I have found that I prefer that to the “I deserve to indulge in pizza and wine” Friday night cavalier, throw-caution-to-the-wind brazenness, followed by the “oh my god, I am 40 years old and might not make it to the bathroom, for real” Saturday morning mid-run panic.
6am Saturday morning – alarm goes off. Hit snooze. I don’t want to run.
6:10am – alarm goes off. Hit snooze. What the HELL?! I don’t want to get up. I’m a grown woman. I get up before 6am ALL WEEK. I hate running.
6:20am – alarm goes off. Hit snooze. If you do not get your ass out of bed, it will get hot. It’s supposed to be high 80’s. Hot running is worse than early running.
6:30am – alarm goes off. Hit snooze. If you do not get up VERY VERY SOON, you will not have time to run for 2 hours and recover and get ready for your nephew’s hockey game. Get. your. ass. out. of. bed.
6:40am – alarm goes off. Hit snooze. Okay, here’s the deal. You can walk as much as you want. You don’t have to run it. Just cover 10 miles. It will still count. Run as slow as you want.

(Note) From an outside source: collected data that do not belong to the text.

Compound, Symmetry, System, Functional, Result
V2BS, P63/mmc, -, r2SCAN meta-GGA, formation energy -0.8 eV atom⁻¹
Pt2InSb, P-6m2, -, "phonons alone in PBEsol, at 300 K, with spin-orbit coupling", "resistivity due to phonon scattering at 300 K, calculated with spin-orbit interaction 11.14 uOhm cm; electron mean free path at 300 K including spin-orbit coupling 10.5 nm"
PdZrCl6, P-1, -, HSE06+D3, magnetic moment 0.0 μB/atom
cubic LiIrAl2, Fm-3m, -, "phonons alone in r2SCAN, at 300 K", r2SCAN electron mean free path at 300 K 10.0 nm
trigonal YZnPS, P3m1, temperature: 300, "Boltzmann equation in PET-MAD, on a structure that the potential relaxed and DFT didn't", "MLIP-BTE fraction of phonon thermal conductivity arising from intermode tunneling at 300 K 1 %; relative weight of the four-phonon channel in the scattering of phonons that carry heat, from MLIP-based Boltzmann transport at 300 K 6 %; Λ50 at 300 K (phonon BTE, MLIP) 65.8 nm"
tetragonal Ga2GeTe, I-42d, -, the Wannier-Mott model (on r2SCAN's masses and permittivity), exciton radius in the hydrogenic Wannier-Mott model 240.9 Å; Wannier-Mott exciton binding energy 0.002 eV
tetragonal CaNi2P2, I4/mmm, -, r2SCAN meta-GGA, "electron-phonon resistivity at 300 K along the direction of highest conductivity 9.62 uOhm cm; electrical resistivity anisotropy ratio (max/min) 1.91; r2SCAN electron-phonon resistivity at 77 K in the Ziman approximation 1.79 uOhm cm; temperature coefficient of resistivity (TCR) due to electron-phonon scattering at 300 K, calculated with r2SCAN 0.383 % per K; electron transport lifetime τtr at 300 K (Drude model, r2SCAN) 15.7 fs; plasma energy ħω_p (r2SCAN) 4.70 eV"
rhombohedral LiCdO, R-3m, -, HSE06 hybrid DFT, theoretical min. direct gap 1.29 eV; mass per unit volume 4.96 g/cc; energy above the convex hull of competing phases 214 meV per atom
cubic TiTc3, Fm-3m, -, "a learned potential, on a structure that the potential relaxed and DFT didn't", "volume after relaxation with a machine-learning interatomic potential instead of DFT 14.49 A^3/atom; energy of formation ΔEf from a machine-learned interatomic potential at the geometry optimized with that potential rather than DFT -0.220 eV atom⁻¹; machine-learned force field energy above the hull of competing phases (MLFF-optimised geometry, not optimised by DFT) 58 meV per atom"
NdPaO4, P4/mmm, -, r2SCAN meta-GGA, electronic part of the relative permittivity (εel) 5.11; frequency of the lowest Γ-point optical mode 118 cm⁻¹; highest zone-centre vibrational frequency including the LO shift 621 cm⁻¹; average frequency ω_avg of the polar lattice vibrations 216 cm⁻¹
cubic Zr3Sb, Pm-3n, -, anisotropic Eliashberg theory in PBEsol, anisotropic Eliashberg Tc 11.9 K
trigonal Rb4HgC16, P-3m1, -, r2SCAN meta-GGA, ratio of the second-largest to the largest principal plasma energy 1; color coordinate difference a* − b* 2
hexagonal ordered BSe0.5S0.5, P63mc, -, HSE06 hybrid DFT, theoretical electronic band gap 2.9 eV
Zr5NiBi3, P63/mcm, -, "a learned potential, quasi-harmonic to first order, on a structure that the potential relaxed and DFT didn't", linear thermal expansion coefficient αc at 300 K calculated with a machine learning interatomic potential 14.5 10⁻⁶/K
rhombohedral Au5Cd, R32, -, r2SCAN meta-GGA, bandwidth of hyperbolic dispersion 0.00 eV; chroma in the L*a*b* color space 22; lightness L* 91; a* (redness/greenness) 1; CIELAB yellow-blue coordinate b* 22; minimum ħω_p over polarizations 7.98 eV
orthorhombic LiRhCuGe, Pnma, -, r2SCAN meta-GGA, magnetic moment 0.0 μB/atom
trigonal LaBeGeH, P3m1, -, HSE06 hybrid DFT, formation energy -0.8 eV atom⁻¹
orthorhombic YPdSn, Pnma, -, r2SCAN meta-GGA, formation energy -1.0 eV atom⁻¹
CrVO4-type titanium(III) orthophosphate, -, -, HSE06 hybrid DFT, theoretical min. direct gap 3.28 eV
orthorhombic K2SiSb2, Ibam, -, HSE06 hybrid DFT, theoretical min. direct gap 1.13 eV
tetragonal BaRhN, P4/mmm, -, PBE+D3, mass per unit volume 6.71 g/cc; density of states at the Fermi level 0.33 per eV per atom
monoclinic NbNBr2, P21/m, -, r2SCAN meta-GGA, electronic contribution to the dielectric constant from r2SCAN 4.68
tetragonal Ba4BiNTe, I4mm, element: Ba, "PBEsol, harmonic", "lowest zone-centre optic phonon frequency in PBEsol (negative values denote imaginary modes) 31 cm⁻¹; highest zone-centre vibrational frequency in PBEsol neglecting LO–TO splitting 380 cm⁻¹; PBEsol frequency of the softest cell-doubling mode (negative values denote imaginary modes) 17 cm⁻¹; most negative phonon frequency (PBEsol, 0 if no imaginary modes) 0 cm⁻¹; upper edge of the PBEsol phonon spectrum 407 cm⁻¹; centroid of the PBEsol phonon density of states 106 cm⁻¹"
tetragonal Ta9O21(PO4), I-4, -, HSE06 hybrid DFT, atomic volume 13 A^3/atom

PBE predicts that a thin film exposing the (11-20) face of Y2CSe (approximately 7 Å thick, indexed in the ordered unit cell, with S on the outermost Se sites) has an ionization potential (IP) of 3.15 eV.
r2SCAN gives a wurtzite boron nitride(11-20) slab (film thickness 8.9 Å) an ionization potential (IP) of 6.89 eV.
LAK gives the (010) surface of HgP4 in P21/c (15.6 Å film) an ionization potential (IP) of 5.23 eV.
PBE+D3(BJ) gives a MgZnSe2(11-20) slab in P3m1, no. 156 (film thickness 10.4 Å) an ionization potential (IP) of 5.90 eV.
HSE06 gives an AlBN2(010) slab in Pmc21, no. 26 (film thickness 10.0 Å) an ionization potential (IP) of 5.98 eV.
PBE0@PBE predicts that a sheet of InSe in R3m (3 layers) has an ionization potential (IP) of 6.13 eV.
rSCAN gives a thin film exposing the (100) face of ScIn3Te4 (≈8-Å-thick layer) an ionization potential (IP) of 5.20 eV.
PBE predicts that the (10-10) surface of alpha-AlF3 in R-3c (4.3 Å film) has an ionization potential (IP) of 10.01 eV.
LDA predicts that a two-dimensional crystal of In2PBr in Pmn21, no. 31 (2 ML) (remark: doubtful: the k-points may have missed a band edge, or a crossing of bands) has an ionization potential (IP) of 5.82 eV.
r2SCAN predicts that an In2PSb(11-20) slab in P3m1, no. 156 (film thickness 8.7 Å) has an ionization potential (IP) of 5.16 eV.
LDA gives the (100) facet of titania(B) (film thickness 5.9 Å) an ionization potential (IP) of 8.18 eV. When TiO2 (phase not stated) is measured, the ionisation energy is 7.3 eV.
PBE gives an Y2HfSiO7(010) slab in Cm, no. 8 (film thickness 4.6 Å) an ionization potential (IP) of 4.78 eV.
LDA gives a sheet of ZrSnS4 in P2/m (1 layer) an ionization potential (IP) of 6.68 eV.
PBE gives the (111) surface of cubic Ag2O in Pn-3m (11.1 Å film) an ionization potential (IP) of 5.08 eV.
HSE06@PBE gives a B1 zinc(II) oxide(001) slab (film thickness 19.2 Å) an ionization potential (IP) of 6.53 eV. Measurements on ZnO (P63mc) find an ionisation energy of 7.92 eV.
PBE gives a GaAl2As3(100) slab in Imm2, no. 44 (film thickness 4.1 Å) an ionization potential (IP) of 5.50 eV.
revPBE+D3(BJ) gives a two-dimensional crystal of In3AlGa2Se6 (remark: doubtful) an ionization potential (IP) of 5.99 eV.
PBE gives the (100) facet of bismuth triselenide (Bi2Se3) in Pnma, no. 62 (film thickness 11.7 Å) an ionization potential (IP) of 5.53 eV.
HSE06@PBE predicts that a two-dimensional crystal of ZrSn2S6 in C2/m, no. 12 (2 ML) has an ionization potential (IP) of 7.20 eV.
PBE gives a cubic cesium iodide(110) slab (film thickness 9.9 Å) an ionization potential (IP) of 4.91 eV. Experimentally, CsI (Pm-3m) has an ionisation energy of 6.45 eV (photoelectric threshold).
PBE gives a Ca2VN3(001) slab in C2/c, no. 15 (film thickness 5.7 Å) an ionization potential (IP) of 4.31 eV.
PBE+D3(BJ) gives a two-dimensional crystal of Sb4SSe2Te3 in Cm, no. 8 (2 ML) (remark: doubtful) an ionization potential (IP) of 5.13 eV.
LDA predicts that the (100) facet of zirconium oxide (ZrO2) in Pca21, no. 29 (film thickness 10.5 Å) has an ionization potential (IP) of 7.73 eV.
HSE06@PBE gives the (100) surface of GeSnO4 in Cmmm (9.8 Å film) an ionization potential (IP) of 9.11 eV.
r2SCAN predicts that the (110) facet of lead metastannate (PbSnO3) in Cmcm, no. 63 (film thickness 6.2 Å) has an ionization potential (IP) of 5.57 eV.
RPBE predicts that a sheet of InGa2Sb3Te9 (remark: doubtful) has an ionization potential (IP) of 4.51 eV.
PBE gives a chalcopyrite copper gallium telluride(110) slab in I-42d, no. 122 (film thickness 6.5 Å) an ionization potential (IP) of 4.93 eV.
PBEsol gives the neutral sulfur vacancy (V_S) (site 2 of 2) in a sheet of Al4TeSeS2 (supercell of 32 atoms) (remark: doubtful) an ionization potential (IP) of 5.41 eV.
HSE06@PBE predicts that the (100) facet of argutite (germanium oxide) (film thickness 11.1 Å) has an ionization potential (IP) of 9.81 eV.
LAK predicts that a Mg2AsI(11-20) slab in R3m, no. 160 (film thickness 4.4 Å) has an ionization potential (IP) of 5.43 eV.
WC predicts that a sheet of CdPb2Br6 has an ionization potential (IP) of 6.88 eV.
PBEsol predicts that an In2NAs(11-20) slab in P3m1, no. 156 (film thickness 5.8 Å) has an ionization potential (IP) of 4.99 eV.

Just. Get. Up.
7:20am – okay. Let’s do this. I can do this. Go as slow as you want.
Mile 1 – 11:50min/mile pace. Wow. You’re taking this “go as slow as you want” seriously, aren’t you. Okay. 1 mile down. 9 to go. Oof.
Mile 2 – 11:15 min/mile pace. This isn’t too bad…except I have 8 miles more to go. Stop it. Run the mile you’re in. That’s what you’re supposed to do. Although, let’s be honest, that’s an asinine statement, because it’s not like you can forget all the miles waiting for you. I mean, if I did that, I would stop at the end of this mile. I ran my mile! I’m done! But I can’t. I have 8 more. How do I not think about that?
Mile 3 – 11:17 min/mile pace. Haven’t walked yet. Maybe there’s something to this reverse psychology. Like, I can walk any time I want to, so I don’t need to walk. Maybe I can do this for 7 more miles! Except I really want to be done. Because this is boring. And my legs hurt. And I’m so tired of running every Saturday morning for hours.
Mile 4 – 11:24 min/mile pace. Bored. Bored bored bored bored BORED.
Mile 5 – 11:32 min/mile pace. Half way done. Only half way. Let’s mix it up. Maybe I’ll try that walk/run method for the next 5 miles to see how my splits compare. Except I’m really kind of tired. And I don’t think that’s how it works.
Mile 6 – 11:39 min/mile pace. Okay, I’m slowing down. Let’s play the pace game. Let’s see if I can run exactly the same pace for the next mile.
Mile 7 – 11:38 min/mile pace. That so totally counts. Did it. 3 more miles. You’ve got to be kidding me.
Mile 8 – 12:00 min/mile. I said I could walk.
Mile 9 – 12:13 min/mile. This is where, if I were on a treadmill, I would get off. Just stop. But I’m on a trail. I wish I could do one of those I Dream of Jeannie head nod-blinks and teleport back to my car. Because I hate this. I hurt. And I’m tired. And no one is making me do this except me. So I’m stupid and I’m tired.
Mile 10 – 12:43 min/mile. Done. Everyone says you don’t regret a long run. That you’re happy when you finish. Am I happy? No. No I am not. My stomach hurts. My legs hurt. I hate running.
I wish I could tell you Sunday’s run of 5.5 miles was better, but it was pretty much exactly that inner dialogue, minus 4.5 miles.
I’m in a running funk. Hoping I pull out of it soon.